In the late 19th and first half of the 20th centuries, English furniture started to come to be seen as a significant tradition of the decorative arts. Collections started to be created and with them experts who knew what was and wasn't kosher. Inevitably, there were lawsuits and connoisseurship had to raise its game. R.W. Symonds (1889-1958) could be said to be the foremost connoisseur of his day as he got things right more often than not and he helped create several notable collections, several of which sold in the 1980's and 90's at Christie's and Sotheby's in London--auctions that I went to which, given the ardor for English furniture at that time, were record setters. The most famous client of Symonds was Percival Griffiths (1861-1937) a collector whose renown was a target for the cabinetmaking trade of the 1920's and 30's who wanted to make items that could fool the experts. I know this because of a group of cabinetmakers I met, all long retired, who talked about their singular desire to get a piece into the Percival Griffiths collection. That is, they made things on their own time to fool the expert, Robert Symonds, who was the gate keeper to Griffith's collection. 
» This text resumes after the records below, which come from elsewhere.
First-principles data

Compound & Space group & Method & Computed band gap [eV] \\
\hline
orthorhombic HfSi2Ti & Amm2, no. 38 & HSE06 & 0.00 \\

crystal, symmetry, method, remark, energy of formation [eV/atom]
sodium yttrium oxide (NaYO2), R-3m, MACE-MPA-0+D3(BJ) (machine-learned potential), -, -3.02
ordered GaP0.25As0.75, R3m, r2SCAN, doubtful: it includes the strain energy of another functional's geometry, -0.46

Calculated properties

adsorbate-free Ru(0001) surface, ordered monolayer of the thiol C11H25NS (R-SH → RS* + ½ H2, R = 11-aminoundecyl), 3.97 molecules per nm², 1 per cell by rev-vdW-DF2 -> number of gauche bonds in the tails 0 per cell, mean number of bonds to the surface 3 per molecule, mean bond length from the molecule's S to the surface's Ru 2.32 Å
Zn2SiO4 in the amorphous state, reaction Zn-O + H2O → Zn-OH + H-O of one molecule with one Zn-O bond, at one 2.07 Å bond picked as typical, with the attacked Zn bonded to 5 O, and the leaving O to 1 Si and 3 Zn at angles of 96°, 117° and 121° to the bond by PBE0-D3(BJ) on r2SCAN+rVV10 geometries (remark: a learned potential made the glass; a higher saddle may lie on the way) -> computed gap of the cell at Γ (at the transition state) 4.89 eV
reaction SiCl3F(a) → SiCl3(a) + F(a) on IrSi(011), Si termination, b < a < c axis convention by harmonic transition-state theory on optB88-vdW//rev-vdW-DF2 (remark: the same calculation in rev-vdW-DF2 missed its lab check on barriers; the path may rise further; only an estimate, as no saddle converged; further bonds break past the saddle) -> log10 of the forward rate constant in s⁻¹ (200 °C) 2.9, log10 of the forward rate constant in s⁻¹ (300 °C) 4.5, log10 of the forward rate constant in s⁻¹ (400 °C) 5.7, log10 of the backward rate constant in s⁻¹ (300 °C, per site at unit coverages) -7.0, log10 of the reaction probability per collision from the gas (300 °C) -7.3
gaseous NbOBr2, name: dibromooxoniobium by ωB97X-D3(BJ) -> zero-point energy 0.124 eV
hydroxylated low-cristobalite SiO2(101) with 4.9 non-geminal silanols per nm², etch step (*NH)(*O)2SiF + H(g) → (*O)2SiHF + *NH• (H• breaking the Si-N back bond, from the Si side; NH in place of one of the site's O neighbours), 1.63 nm² cell by r2SCAN+rVV10 -> zero-point correction to the adsorption energy before reaction 0.02 eV
zinc orthostannate (Zn2SnO4) (No. 91), Ge substituting for Zn, on the 4a site with 6 O neighbours at a mean 2.13 Å, with the pure elements as reservoirs by rev-vdW-DF2 with HSE06 band edges (remark: a lower state may be missing; not checked against measurements) -> formation energy with Fermi level in mid gap -1.55 eV, most stable charge with Fermi level in mid gap 2 e
the gas-phase dissociative electron attachment e⁻ + GaH3(C2H4) → GaH2(C2H4) + H⁻ by PBE0-D3(BJ)//ωB97X-D3(BJ) (remark: not checked against measurements) -> thermochemical threshold energy at 0 K 2.16 eV
the gas-phase protolysis Ga(CH3)3 + H2O2 → Ga(CH3)2(OOH) + CH4 by transition-state theory with Eckart tunneling on PW6B95-D3(BJ)//ωB97X-D3(BJ) (remark: the same calculation in ωB97M-V missed its lab check on rates) -> log10 of the rate constant in cm³ molecule⁻¹ s⁻¹ (100 °C, high-pressure limit) -18.9, log10 of the rate constant in cm³ molecule⁻¹ s⁻¹ (200 °C, high-pressure limit) -17.9, log10 of the rate constant in cm³ molecule⁻¹ s⁻¹ (300 °C, high-pressure limit) -17.1, log10 of the rate constant in cm³ molecule⁻¹ s⁻¹ (400 °C, high-pressure limit) -16.6
AlN with dual cation substitution by Mg (12.5%) and Mo (4.17%) in the layered-hexagonal (h-BN-type) phase, layers held planar, stress-free, one quasi-random Al40Mg6Mo2N48 cell by DFT-LDA (remark: not checked against measurements) -> lattice constant a 3.313 Å, lattice constant c 4.159 Å
rutile tin dioxide (No. 136), N substituting for O complexed with an O vacancy, charge +2, spin 1/2, about C2v symmetry, nucleus: O with 3 Sn at 2.04 to 2.07 Å, 3.45 Å from the atom with the most spin, mean of 2 alike by DD-PBE0 on HSE06 geometries -> isotropic ¹⁷O hyperfine coupling a 0.27 MHz, axial ¹⁷O hyperfine coupling b (A∥ = a + 2b) -0.73 MHz, quadrupole coupling eQVzz/h of ¹⁷O 6.50 MHz, net spin on the atom (in its Voronoi cell) 0.003 electrons
free pair of neutral silver and tin atoms, lowest electronic state found, spin-unrestricted by scalar-relativistic ωB97M-V (remark: unlike r2SCAN's) -> net number of unpaired spins (0.5 Å apart) 3
underdense amorphous InGaZnO4 of density 5.24 g/cm³, O atom (bonded to 2 In and 1 Zn; 3.89 Å from the defect) at an O vacancy holding two H (charge +2; as one H on metal and a hydroxyl; the missing O was bonded to 2 Ga and 1 Zn; nearest metals Ga at 1.8 Å, Zn at 2.0 Å, Ga at 2.7 Å, Zn at 3.1 Å and Zn at 3.6 Å) by LAK on r2SCAN geometries (remark: such values missed their lab check; a learned potential made the glass) -> quadrupole coupling C_Q of ¹⁷O 3.42 MHz
gaseous SH(OiPr), name: hydrido(isopropoxo)sulfur by binary-encounter-Bethe (BEB) theory on Hartree-Fock orbitals with an ωB97M-V threshold (remark: not checked against measurements) -> total electron-impact ionization cross section at 10 eV 0.121 Å², total electron-impact ionization cross section at 12 eV 0.498 Å², total electron-impact ionization cross section at 15 eV 1.47 Å², total electron-impact ionization cross section at 20 eV 4.15 Å², total electron-impact ionization cross section at 30 eV 8.33 Å², total electron-impact ionization cross section at 50 eV 12.0 Å²
amorphous multicomponent oxide with In, Ga and Zn cations in a mole ratio of 3:1:1, Zn atom (bonded to 4 O; 2.07 Å from the defect) at an O vacancy (charge +2; the missing O was bonded to 2 In, 1 Ga and 1 Zn; nearest metals Zn at 2.1 Å, In at 2.5 Å, In at 2.5 Å, Ga at 2.7 Å and In at 3.5 Å) by HSE06 on r2SCAN geometries (remark: such values missed their lab check; a learned potential made the glass; includes a lasting rearrangement of the glass; the sign means little, as η is near 1) -> quadrupole coupling C_Q of ⁶⁷Zn -27.4 MHz
Me-amd loss from adsorbed Al(Me-amd)Cl2, giving AlCl2* + Me-amd*, on Al/Rh-terminated RhAl(110), Me-amd: N,N'-dimethylacetamidinate by r2SCAN+rVV10//rev-vdW-DF2 (remark: this method puts whole depositions too far uphill) -> reaction energy (each species adsorbed separately) 0.27 eV
Si self-diffusion along the Σ5 (210)[001] symmetric tilt grain boundary in diamond-cubic Si, charge 0 by HSE06 hybrid DFT (remark: not checked against measurements; a lower path may exist) -> migration barrier of the Si vacancy (along [001]) 1.96 eV, migration barrier of the Si vacancy (along [1-20]) 2.20 eV, migration barrier of the Si self-interstitial (along [001]) 0.78 eV, migration barrier of the Si self-interstitial (along [1-20]) 0.79 eV
I atom transfer from adsorbed SiClI3 to the Si-terminated NbSi2(10-12) surface, leaving SiClI2* by harmonic transition-state theory on RPBE//rev-vdW-DF2 (remark: the surface itself rearranges) -> log10 of the backward rate constant in s⁻¹ (300 °C, per site at unit coverages) -0.7, log10 of the reaction probability per collision from the gas (300 °C) -9.4
the gas-phase dissociation AlClI⁺ → AlCl + I⁺ by ωB97M-V//ωB97X-D3(BJ) (remark: not checked against measurements) -> dissociation energy at 0 K 4.25 eV
gaseous RuClBr2, name: dibromochlororuthenium by binary-encounter-Bethe (BEB) theory on Hartree-Fock orbitals with an ωB97M-V threshold (remark: not checked against measurements; Hartree-Fock's electronic state may differ from DFT's) -> total electron-impact ionization cross section at 10 eV 0.0319 Å², total electron-impact ionization cross section at 12 eV 0.340 Å², total electron-impact ionization cross section at 15 eV 2.25 Å², total electron-impact ionization cross section at 20 eV 5.91 Å², total electron-impact ionization cross section at 30 eV 10.5 Å², total electron-impact ionization cross section at 50 eV 14.0 Å²
GaN (wurtzite), Lu content 16.7% of cation sites, (0001) film at +1% biaxial strain, one quasi-random Ga40Lu8N48 cell, uniform polarization reversal through the layered hexagonal structure by HSE06 on r2SCAN+rVV10 geometries (remark: not checked against measurements) -> switching barrier 416.6 meV per formula unit
a-In-Zn-O (cation ratio In:Zn = 2:1), Zn atom (bonded to 4 O; 3.35 Å from the defect) at an O vacancy holding one H (charge +1; as H on metal; the missing O was bonded to 3 In and 1 Zn; nearest metals Zn at 2.2 Å, In at 2.2 Å, In at 2.3 Å, In at 2.3 Å and Zn at 3.4 Å) by HSE06 on r2SCAN geometries (remark: such values missed their lab check; a learned potential made the glass) -> quadrupole coupling C_Q of ⁶⁷Zn 27.3 MHz
Ge (Fd-3m) doped with 1.85 at.% substitutional Te (8.1×10²⁰ cm⁻³), periodic array of neutral dopants, at the undoped r2SCAN lattice, no spin-orbit coupling, conduction band edge taken at L by TASK on r2SCAN geometries (remark: not checked against measurements) -> Fermi level above the conduction band edge (undoped host with as many electrons in rigid bands) 0.600 eV, density of states at the Fermi level (undoped host with as many electrons in rigid bands) 7.3e+21 per eV per cm³
substitutional P on Al sites at the (101)[010] symmetric tilt grain boundary of θ-phase CuAl2, one solute atom per 0.92 nm² by DFT (PBEsol) (remark: not checked against measurements; a lower structure of the clean boundary exists) -> segregation energy from a substitutional site in bulk CuAl2 (negative if bound) (most stable site) -0.21 eV
gas-phase reaction Al(N(CH3)2)2(iPr-amd) → Al(CH3CH(CH2)NC(CH3)NCH(CH3)CH3)(N(CH3)2) + HN(CH3)2, iPr-amd: N,N'-diisopropylacetamidinate by rev-vdW-DF2//PBE0-D3(BJ) (remark: the same calculation in ωB97M-V missed its lab check on main-group barriers; the saddle lies below the separated products) -> activation enthalpy at 298 K (one step) 196.0 kJ/mol
bare m-HfO2(-111) surface, reaction Hf(tfac)3* + Htfac(g) → Hf(tfac)4* + H* (on O) (tfac = trifluoroacetylacetonate) at a top Hf atom (originally bonded to 6 O), 1.31 nm² cell by rev-vdW-DF2//r2SCAN+rVV10 (remark: not checked against measurements; a state may be metastable; crowded by its periodic images) -> reaction energy of the ligand's uptake -1.55 eV
gas-phase DI process e⁻ + Sb(SH)3 → 2e⁻ + Sb(SH)2⁺ + SH by B2GP-PLYP-D3(BJ)//ωB97X-D3(BJ) (remark: not checked against measurements) -> thermochemical threshold energy at 0 K 9.76 eV
niobium (Nb) (No. 229), C bound to a monovacancy, vacancies in equilibrium, under 1 bar each of CH4 and H2, if no compound forms by PBEsol on rescaled r2SCAN geometries (remark: not checked against measurements) -> log10 of the solubility in C atoms per host atom (100 °C) -28.2, log10 of the solubility in C atoms per host atom (400 °C) -12.7, log10 of the solubility in C atoms per host atom (800 °C) -5.3
non-crystalline Si3N4 with 4.3 surface NH2 and 4.3 surface NH per square nanometer, HfCl4 adsorbed on a full inhibitor layer of 1,2,4-triazole (bound by triazole + NH2* → C2H2N3* + NH3; 3.4 per nm²), less one molecule per cell,, 1.16 nm² cell by r2SCAN+rVV10 (remark: not checked against measurements; one patch of a glass that a learned potential made; the slab has a lower form) -> molecular adsorption energy (negative if bound) -2.06 eV
ligand-loss step on Al/Ir-terminated IrAl(110) (Ir(CH3C(CH2)CH3)(CO)3* → Ir(CO)3* + CH3C(CH2)CH3*) by r2SCAN+rVV10//rev-vdW-DF2 (remark: the same calculation in rev-vdW-DF2 missed its lab check; no saddle, and the path may rise further) -> energy of the proposed path's top above the adsorbed reactant 0.18 eV
alpha-GeTe (R3m), Zr on Ge's site by r2SCAN+rVV10 -> distance from the Zr atom to its nearest neighbour, Te (charge +2) 2.93 Å, displacement of the Zr atom from the lattice site (charge +2) 0.43 Å, distance from the Zr atom to its nearest neighbour, Te (charge +1) 2.79 Å, displacement of the Zr atom from the lattice site (charge +1) 2.70 Å, distance from the Zr atom to its nearest neighbour, Ge (charge 0) 2.78 Å, displacement of the Zr atom from the lattice site (charge 0) 2.76 Å
gas-phase silylation Cu(acac)2 + SiH4 → Cu(SiH3)(acac) + Hacac, Hacac: acetylacetone (enol), acac: acetylacetonate by ωB97X-D3(BJ) -> reaction entropy at 298 K and 1 bar 64.5 J/(mol K), zero-point contribution to the reaction enthalpy 7.2 kJ/mol
the gas-phase reaction Ru(C2H5)Cp(CO) + Si(OH)(CH3)(OSiH3)2 → RuH(OSi(CH3)(OSiH3)2)(C2H5)Cp(CO), second reactant: a molecular model of a silanol beside a methyl; surface modeled: a low-k organosilicate by transition-state theory with Eckart tunneling on PW6B95-D3(BJ)//ωB97X-D3(BJ) (remark: not checked against measurements) -> log10 of the rate constant in cm³ molecule⁻¹ s⁻¹ (100 °C, high-pressure limit) -28.1, log10 of the rate constant in cm³ molecule⁻¹ s⁻¹ (200 °C, high-pressure limit) -25.8, log10 of the rate constant in cm³ molecule⁻¹ s⁻¹ (300 °C, high-pressure limit) -24.3, log10 of the rate constant in cm³ molecule⁻¹ s⁻¹ (400 °C, high-pressure limit) -23.2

Expertise is a matter of exposure to and the examination of countless pieces of furniture. It is a fairly straightforward concept in any field. However, the stumbling blocks to expertise are the anomalies. The anomalies I am referring to are things that were made or done that do not fit the norm of a time period. I referred to the solid kingwood table that I found in St. Louis in the 1990's--that is a great example of an anomaly--both the material and the form were not typically "English" and yet the piece felt English and, as it turned out, it was English. The writing table I have in my collection (here) is another anomaly--in a design sense. It has the hallmarks of English craftsmanship in the drawers, the moldings and even the leather covered top, but it doesn't say English right away--you have to grasp the full measure of the design and construction to figure out that it is English. I recently owned a Chippendale secretaire cupboard that a partner and I sold (back) to Paxton House, a house on the Scottish borders, whose records showed this piece to have been made for Paxton by Chippendale's workshop. One interesting feature that I don't remember ever seeing before was that the top section was beveled around the base and it fit snugly into the female beveled space on the bottom piece. Complicated, but a detail that you can't see until you take the top section, the cupboard, off--unseen but evocative of Chippendale's focus on singular craftsmanship. Or, take the time I first saw the gilded composition (a substance made of whiting, glue and linseed oil that could be molded and glued onto a surface) adornments on chairs at Shugborough House that dated around 1780. I was always told that composition wasn't used on furniture until after the turn of the 18th century, but that is quite obviously not the case. I can go on for a while about anomalies, or what were anomalies when I first saw them--they are now something else--maybe a warning system about hubris.